Recently, buying physical gold has become trendy, especially with Costco stocking gold bars, and it is gaining a lot of attention on social media. I read that it’s one of Costco’s hottest sellers and they can’t keep it in stock.
This got me thinking, those buying gold signs you see often offer around 50-70% of the spot price. This is similar to large collectibles markets like sports cards, non-sports trading cards, and comic books, where dealers pay less than market value to ensure a profit margin.
So, does this make physical gold bars a poor investment? While you might try to sell them at near-market prices, finding a buyer without a known reputation can be challenging. It seems you’re already losing at least 25-30% right from the start. Even if you use a well-known platform to sell on your behalf, you’re still facing 15-20% fees.
The only places offering 50-70% of the spot price are typically those buying gold jewelry, which is often stolen. Any reputable coin shop or pawn shop will pay at or near the spot price for gold.
The premium they charge is how they turn a profit.
The coin store pays spot price for a gold Buffalo—let’s use $2500 as an example.
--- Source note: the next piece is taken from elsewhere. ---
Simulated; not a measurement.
{"step": "Al(CH3CH(CH2)CH3)2(EtCp)* → Al(CH3CH(CH2)CH3)(EtCp)* + CH3CH(CH2)CH3*", "abbreviations": {"CH3CH(CH2)CH3": "isobutyl, C4H9", "EtCp": "ethylcyclopentadienyl, C7H9"}, "face": "RuAl(100)", "about": "Part of a network of reactions for the thermal atomic layer deposition of RuAl on itself. The slab was cut from the crystal at rev-vdW-DF2's lattice (a = 2.993 Å), and is 8.8 Å thick, with its lowest 57% of atoms held and Al outermost. In rev-vdW-DF2 it had the lowest surface energy of 8 endings of 5 low-index faces that aren't polar, each in its smallest cell, at chemical potentials midway between those of the film's equilibria with its two neighbouring solids. In rev-vdW-DF2's tests of this slab with Cl, CO and an adatom, a finer k-mesh than the energies' moved an energy of adsorption by up to 0.02 eV (0.9%), a wider cell (where the site was the same) by 0.02 eV (0.9%), and more held layers by 0.02 eV (1.2%), where the percentages are of those energies' mean size.", "method": "Plane-wave PAW DFT in our DFT code. rev-vdW-DF2 made the structures and vibrations, from starts that learned potentials proposed, and r²SCAN+rVV10, optB88-vdW and RPBE are single points on those structures. optB88-vdW is close kin to rev-vdW-DF2, so their agreement shows little, and RPBE has no dispersion, so it binds large fragments too weakly. A star marks what is adsorbed. Each fragment is alone in its cell on a clean face, where a film that grows is crowded and rough. Energies are electronic, with no zero-point energy unless they say so. The slab is Al72Ru54, with its lowest 72 atoms held, in a cell of 1.61 nm² by 27.5 Å, with a dipole correction. Its k-mesh is 2×2 shifted for structures and 3×3 for energies, which are extrapolated from a Gaussian smearing of 0.2 eV. Each energy had a search for lower electronic states. rev-vdW-DF2's also tested for a magnet, and the other methods have spin only where it found one. Reactants and products are each at their lowest found, and apart, from runs that aren't among those timed here. Free molecules and solids were relaxed in rev-vdW-DF2 too, in cells and meshes of their own, and each method has one cutoff for them and the slab. Atoms count as bonded within 1.22 times the sum of their covalent radii plus 0.1 Å, and hollows of different stacking aren't told apart.", "search": "The learned potential PET-MAD began 18 scans and 40 guesses with the bonds half made, and refined the lowest, which it also tried at 24 other places. Another learned potential climbed from 32 copies of the lowest tops. DFT tried 2 of the lowest paths, and a lower one may exist. Moves between sites and conformers are taken to be faster than the step. One calculator jumped between all these structures, which is the likely cause of any warning on its trajectory's energy.", "known_errors": ["Against 15 barriers of small molecules on Ru, Rh, Ir and NiAl, derived from measurements (three are those of functionals that match molecular beams, one of them RPBE), the mean absolute error was 0.41 eV (46% of the mean size) in rev-vdW-DF2, 0.50 (55%) in r²SCAN+rVV10, 0.35 (39%) in optB88-vdW and 0.16 (18%) in RPBE. On average rev-vdW-DF2 put the 7 from the gas 0.56 eV (77%) too low, the 5 splittings on the surface 0.29 eV (31%) too low and the 3 recombinations 0.28 eV (22%) too high. In rev-vdW-DF2, 29 differences between them of over 0.2 eV (0.87 on average) were 58% off, and 86% had the right sign. So rev-vdW-DF2 missed our pass mark (0.2 eV and 25%, with differences under 50% off and 85% right in sign). RPBE met it. Trends between faces are barely tested. No measured case had a halogen, a precursor or a large ligand, or was on Mo or a silicide.", "In all 26 whole reactions that were checked against tabulated enthalpies (of metal halides, carbonyls and RuO₄), all four methods put the way from the gaseous precursor to the film too far uphill, by a mean 1.6 to 1.9 eV a molecule (47% to 57% of the mean size). Their spread doesn't show this error, and how it's shared among the steps is unknown.", "A random 162 steps were searched again on PET-MAD alone, about three times as hard and from another seed. In rev-vdW-DF2 its top was over 0.1 eV lower (about 14% of a typical barrier) in 24, and that much higher in 11. Only 10 of the lower ones were converged saddles that lead to the products, and those were at most 0.5 eV lower.", "As a test of the program alone, VASP made r²SCAN+rVV10 single points on the same structures for 83 steps of smaller fragments without spin. Its barriers differed from our DFT code's by a mean 0.003 eV (0.5% of their mean size), and by at most 0.01."], "outcome": "The top is a saddle that was converged on DFT's forces, with a negative curvature along its mode. DFT relaxations from its two sides gave the structures before and after it.", "top_above_the_reactants_eV": {"rev-vdW-DF2": 0.44, "r²SCAN+rVV10": 0.41, "optB88-vdW": 0.48, "RPBE": 0.61, "range": "0.20 eV, 41% of their mean size (0.07 eV without RPBE)"}, "top_above_the_free_molecule_eV": {"rev-vdW-DF2": -1.55, "r²SCAN+rVV10": -1.46, "optB88-vdW": -1.63, "RPBE": 0.69, "range": "2.32 eV, 174% of their mean size (0.17 eV without RPBE)", "signs": "differ"}, "reaction_energy_eV": {"rev-vdW-DF2": -0.02, "r²SCAN+rVV10": 0.03, "optB88-vdW": 0.02, "RPBE": -0.12, "range": "0.15 eV, of values near zero (0.05 eV without RPBE)", "signs": "too near zero to tell"}, "rates": {"about": "By transition-state theory, at kT/h over the highest in free energy of the top and the two sides, with no tunnelling, diffusion or count of equivalent paths. Where two fragments meet, a constant is per site, and is to be multiplied by both coverages. The adsorbate's atoms vibrate harmonically on a rigid slab, with imaginary modes and those under 50 cm⁻¹ raised to that, which understates the entropy of what is loosely bound.", "°C": [200, 300, 400], "forward": {"rev-vdW-DF2_zero_point_change_to_the_top_eV": 0.01, "rev-vdW-DF2_prefactor_over_the_top_at_300_°C_per_s": "3.0e+11", "log10_rate_constant_per_s": {"rev-vdW-DF2": [6.7, 7.5, 8.1], "r²SCAN+rVV10": [7.0, 7.8, 8.3], "optB88-vdW": [6.2, 7.1, 7.8], "RPBE": [4.9, 6.1, 6.9], "range": [2.1, 1.7, 1.4], "range_without_RPBE": [0.8, 0.7, 0.5]}}, "backward": {"rev-vdW-DF2_zero_point_change_to_the_top_eV": 0.04, "rev-vdW-DF2_prefactor_over_the_top_at_300_°C_per_s": "4.8e+11", "log10_rate_constant_per_s": {"rev-vdW-DF2": [6.5, 7.4, 8.0], "r²SCAN+rVV10": [7.3, 8.0, 8.6], "optB88-vdW": [6.4, 7.3, 8.0], "RPBE": [3.6, 5.0, 6.0], "range": [3.7, 3.0, 2.6], "range_without_RPBE": [0.9, 0.7, 0.6]}}, "from_the_gas": {"about": "Of an ideal gas that is trapped at every collision, and then either leaves or takes this step, on 15 sites a nm².", "collisions_per_site_and_s_at_10_Pa": [5300.0, 4800.0, 4400.0], "log10_chance_per_collision": {"rev-vdW-DF2": [0.0, 0.0, 0.0], "r²SCAN+rVV10": [0.0, 0.0, 0.0], "optB88-vdW": [0.0, 0.0, 0.0], "RPBE": [-15.8, -14.6, -13.6], "range": [15.8, 14.6, 13.6], "range_without_RPBE": [0.0, 0.0, 0.0]}}}, "in_rev-vdW-DF2": {"apart": {"Al(CH3CH(CH2)CH3)2(EtCp)*": "Al to 3 Al and 1 Ru; C to 1 Al (×4)", "Al(CH3CH(CH2)CH3)(EtCp)*": "Al to 4 Al and 1 Ru; C to 1 Al (×3)", "CH3CH(CH2)CH3*": "C to 1 Al"}, "along_the_path": {"before": {"eV_against_the_top_on_the_structures_mesh": -0.02, "parting_Al1–C2_Å": 2.24, "bonded": "Al to 4 Al and 1 Ru; C to 1 Al (×4)"}, "top": {"eV_against_the_top_on_the_structures_mesh": 0.0, "parting_Al1–C2_Å": 2.55, "bonded": "Al to 4 Al and 1 Ru; C to 1 Al (×4)"}, "after": {"eV_against_the_top_on_the_structures_mesh": -0.07, "parting_Al1–C2_Å": 3.24, "bonded": "Al to 4 Al and 1 Ru; C to 1 Al (×4)"}}, "at_the_top": {"bonds_to_the_slab_Å": {"Al1–Ru(s)": [2.63], "Al1–Al(s)": [2.65, 2.67, 2.69, 2.8], "C2–Al(s)": [2.15], "C36–Al(s)": [2.38], "C38–Al(s)": [2.13], "C40–Al(s)": [2.08]}, "own_bonds_Å": {"C2–C5": 1.54, "C5–C7": 1.53, "C5–C11": 1.53, "Al1–C15": 2.04, "C15–C18": 1.54, "C18–C20": 1.54, "C18–C24": 1.53, "C28–C32": 1.53, "C32–C35": 1.5, "Al1–C36": 2.13, "C35–C36": 1.51, "Al1–C38": 2.42, "C36–C38": 1.58, "C38–C40": 1.58, "C35–C42": 1.37, "C40–C42": 1.47}, "bader_charge_e": -1.84, "bader_charges_e": {"Al1": 1.98, "C2": -0.75, "C5": 0.08, "C7": 0.01, "C11": 0.02, "C15": -0.63, "C18": 0.09, "C20": 0.02, "C24": 0.01, "C28": 0.02, "C32": 0.05, "C35": -0.12, "C36": -0.78, "C38": -0.68, "C40": -0.52, "C42": -0.15}, "work_function_eV": {"clean": 3.39, "with_it": 3.34}, "d_band_centre_of_the_bonded_atoms_when_clean_eV": -1.23, "largest_move_of_a_slab_atom_Å": 0.29, "wavenumbers_cm-1": "47i 53 55 63 74 81 87 95 107 113 130 148 154 160 162 186 204 210 219 237 250 256 260 279 293 298 316 358 367 375 386 412 424 441 492 503 541 574 595 605 627 710 747 787 801 806 821 842 876 894 900 907 925 927 934 943 944 974 992 995 1014 1019 1044 1045 1058 1067 1131 1145 1146 1157 1160 1175 1194 1202 1207 1212 1242 1252 1293 1299 1301 1308 1328 1335 1339 1357 1359 1361 1369 1399 1401 1416 1421 1427 1432 1441 1444 1444 1446 1447 1451 1525 2795 2805 2818 2858 2879 2881 2893 2896 2898 2910 2921 2922 2924 2941 2955 2958 2961 2982 2983 2987 2988 2990 2995 2995 2996 3006 3064", "structure_Å": "Al1 0.00 0.00 1.68; C2 -0.04 2.46 2.35; H3 -1.10 2.39 2.65; H4 0.05 3.52 2.03; C5 0.85 2.38 3.61; H6 0.84 1.35 4.02; C7 2.31 2.74 3.31; H8 2.38 3.78 2.93; H9 2.73 2.08 2.54; H10 2.93 2.67 4.21; C11 0.30 3.28 4.71; H12 0.29 4.33 4.37; H13 0.91 3.23 5.63; H14 -0.74 3.01 4.97; C15 -1.46 -0.12 3.10; H16 -1.21 0.73 3.77; H17 -2.41 0.22 2.63; C18 -1.80 -1.31 4.02; H19 -0.86 -1.69 4.46; C20 -2.68 -0.84 5.19; H21 -2.91 -1.66 5.87; H22 -2.19 -0.04 5.76; H23 -3.63 -0.43 4.80; C24 -2.49 -2.46 3.30; H25 -1.88 -2.84 2.47; H26 -3.45 -2.12 2.87; H27 -2.70 -3.30 3.98; C28 5.58 -1.22 3.52; H29 6.31 -0.50 3.91; H30 6.05 -1.72 2.65; H31 5.41 -1.98 4.29; C32 4.28 -0.52 3.12; H33 3.85 -0.01 4.00; H34 4.50 0.30 2.41; C35 3.21 -1.41 2.55; C36 1.81 -0.90 2.36; H37 1.57 -0.37 3.31; C38 0.92 -2.19 2.13; H39 0.26 -2.35 2.99; C40 1.95 -3.38 2.08; H41 1.66 -4.21 2.76; C42 3.23 -2.78 2.46; H43 4.12 -3.38 2.69; Ru(s) -0.02 0.02 -0.96; Al(s) 0.04 2.24 0.22; Al(s) 2.18 -0.04 0.17; Al(s) -2.24 0.01 0.00; Al(s) 0.07 -2.23 0.18; Al(s) 2.09 -4.16 0.16"}}, "notes": ["Whatever has over nine atoms other than H is in a wider cell than the rest. Each energy is taken against its own cell's clean slab.", "No barrier was sought between the gas and its adsorbed state."], "run_times": ["a search for a fragment's poses with the learned potential PET-MAD (169 atoms): 1,998 s on 16 vCPUs (Intel Xeon).", "a search for a step's saddles with the learned potential PET-MAD (169 atoms): 2,703 s on 16 vCPUs (AMD EPYC).", "rev-vdW-DF2 search for a saddle and its ends in our DFT code, with the learned potential PET-MAD choosing the steps, 2 runs (169 atoms): 494 to 890 s each on 16 vCPUs (AMD EPYC).", "rev-vdW-DF2 relaxation of a slab in our DFT code (126 atoms): 84 s on 16 vCPUs (AMD EPYC).", "rev-vdW-DF2 single point on a slab in our DFT code, with a search for lower electronic states, 3 runs (126 to 169 atoms): 52 to 442 s each on 16 vCPUs (AMD EPYC).", "r²SCAN+rVV10 single point on a slab in our DFT code, with a search for lower electronic states, 2 runs (126 to 169 atoms): 288 to 325 s each on 16 vCPUs (AMD EPYC).", "optB88-vdW single point on a slab in our DFT code, with a search for lower electronic states, 2 runs (126 to 169 atoms): 88 to 91 s each on 16 vCPUs (AMD EPYC).", "RPBE single point on a slab in our DFT code, with a search for lower electronic states, 2 runs (126 to 169 atoms): 63 s each on 16 vCPUs (AMD EPYC).", "searches for saddles and their ends with a learned potential, and not DFT (169 atoms): 16 s on one shared H100.", "rev-vdW-DF2 force constants of an adsorbate by finite differences in our DFT code, 8 runs (169 atoms): 928 to 3,454 s each on 16 vCPUs (AMD EPYC, Intel Xeon)."]}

They take a premium, often between 5% and 6% of the coin’s worth more like 10% to 20% for silver when they sell it to the buyer. Thus, they will sell the coin to someone for roughly $2600 if they come in while the spot is roughly the same.
Due to the higher premium that coins command over bullion, they frequently pay spot for coins but less than spot for rounds or bars.
When you buy, you always wind up paying more than spot and get less when you sell. It’s how they generate revenue.
It’s not the wisest option when making an investment. Where will you discard your ten ounces today? Who is making the purchase? If someone just purchases one or two ounces, are you still going around the town to sell it?
You don’t purchase gold to make fast money. For that, you play alternatives.